I was--have been--thinking about whether or not to come clean about me cutting again. I don't want anyone to know I'm failing; I don't want my leadership positions to be taken away. I think I'd rather suffer alone, and have people think I'm strong, than have J. know I'm cracking, than interfere with his happiness. So the cutting will remain a secret--until he finds out on his own, or I feel like it might overwhelm me, like it did last Spring.

Maybe I'm not telling because I don't want to be rescued, or I don't think I should be rescued. Do I just want them to let me go? I'm hiding my cutting, my suicidal ponderings, my anorexia contemplations...Do I not want the rescue, the lifelines?

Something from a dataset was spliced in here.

First-principles data

* low-density amorphous structure of InGaZnO4 at 5.24 grams per cubic centimetre, In atom (bonded to 6 O; 3.94 Å from the defect) at an O vacancy (charge 0; the missing O was bonded to 2 In and 1 Ga; nearest metals In at 2.4 Å, In at 2.5 Å, Ga at 3.1 Å, Ga at 3.4 Å and In at 3.5 Å): DFT (r2SCAN) (remark: such values missed their lab check, which had only other elements; a learned potential made the glass) quadrupole coupling C_Q of ¹¹⁵In 144 MHz, field-gradient asymmetry η 0.89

I cut again. I started thinking about it on Sunday, started thinking about dying--I got pretty sad in church. I ended up cutting on Monday with an attitude of anger, sadness, 'dare me not to', and 'I deserve this'. The last cut I made scared me--I was either pressing harder than usual or cutting faster than usual, because I cut deeper than I ever have before. I bled through my jeans; I actually had to use a bandage for the cuts. I bled until the next day. I wondered if I was going to need stitches. The scars will be noticeable, and they'll take a while to heal, making it hard to keep the cutting a secret.
Is this what I want?

For as long as you can remember, you have been a pleaser, depending on others to give you an identity. You need not look at that only in a negative way. You wanted to give your heart to others, and you did so quickly and easily. But now you are being asked to let go of all these self-made props and trust that God is enough for you. You must stop being a pleaser and reclaim your identity as a free self.
The friend who can be silent with us in a moment of despair or confusion, who can stay with us in an hour of grief or bereavement, who can tolerate not knowing--not healing, not curing--that is a friend who cares.
Somewhere we know that without silence words lose their meaning, that without listening speaking no longer heals, that without distance closeness cannot cure.